The US State Department has warned the Iraqi government that it is planning to withdraw from its Baghdad embassy unless Iraq controls attacks on American personnel, The Washington Post reported.
According to the report, the move is a surprise for the Iraqis.
“We hope the American administration will reconsider it,” Ahmed Mulla Talal, a spokesman for Prime Minister Mustafa al-Kadhimi, said Sunday, commenting on the reported US intentions. “There are outlaw groups that try to shake this relationship, and closing the embassy would send a negative message to them.”
The WaPo claims that US Secretary of State Mike Pompeo notified Kadhimi on US plans to withdraw on Saturday night. The report also cited an Iraqi official who said that the US government demanded "stronger action against militias", noting that the embassy shutdown could be averted if those actions are taken.
"A senior official in Kadhimi’s office said Sunday that the prime minister is lobbying European partners to try to persuade the United States to reverse its decision, citing the “negative consequences” that it might have on the country’s stability", The WaPo said.
According to Sky News Arabia, the news on US plans to withdraw from the Iraqi embassy might be officially announced on Monday.
Attacks on the US Embassy Area
The US embassy is situated in the so-called "Green Zone", which is subject to frequent rocket attacks, the latest of which occurred on 16 September.

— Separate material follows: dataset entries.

Estimates, from a fitted model

# ML-estimated band gap energy [eV]; ML-estimated volume per atom [Å³]; ML-estimated enthalpy of formation from the elements [eV/atom]; ML-estimated heat conductivity [W/(m K)]; ML-estimated bulk modulus [GPa]
Cs2LaCl5 (Pnma), 6.97 34.2 -2.56 0.65 17.3
Fe0.9Ga0.1TeBr7, 1.92 33.9 -0.53 0.74 11.5
Cs2Sn0.98In0.02I5.97, 1.27 44.3 -1.07 0.424 10.4
Ca2HfTe4, 0.82 32.3 -1.42 0.99 36.5
Ag1.6Zn0.55Cd0.7Sn0.98Se4, 1.15 26.3 -0.43 0.65 44.3
Sr2NbCoS6, 0.84 21.1 -1.49 0.97 64
KSnTaS5, 1.66 25.2 -0.98 1.10 25.6
CuDy2MnO6, 1.41 11.11 -2.76 2.35 174
Bi4PtSe4O12, 2.43 15.95 -0.98 1.28 55
SiB6N, 2.62 8.42 -0.32 37.2 189
AlWClO4, 4.13 16.04 -2.45 3.12 47.6
CrSe3, 0.51 21.0 -0.49 2.48 39.7
AlW0.3Ta0.7O4, 3.94 10.21 -3.07 4.11 226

While no group officially claims responsibility for the attacks, the US denounces “the presence of lawless, Iran-backed militias", with the US State Department urging Iraq to "fulfill its obligations to protect our diplomatic facilities".
Attacks have intensified following the January assassination of top Iranian general Qasem Soleimani conducted on direct order from US President Donald Trump.
In response to the killing, the Iraqi parliament voted to expel all foreign troops, including Americans, from the country, with Trump threatening to impose sanctions on Iraq after the vote.
According to Pentagon spokesperson Jonathan Hoffman, there are currently some 5,200 US soldiers in Iraq.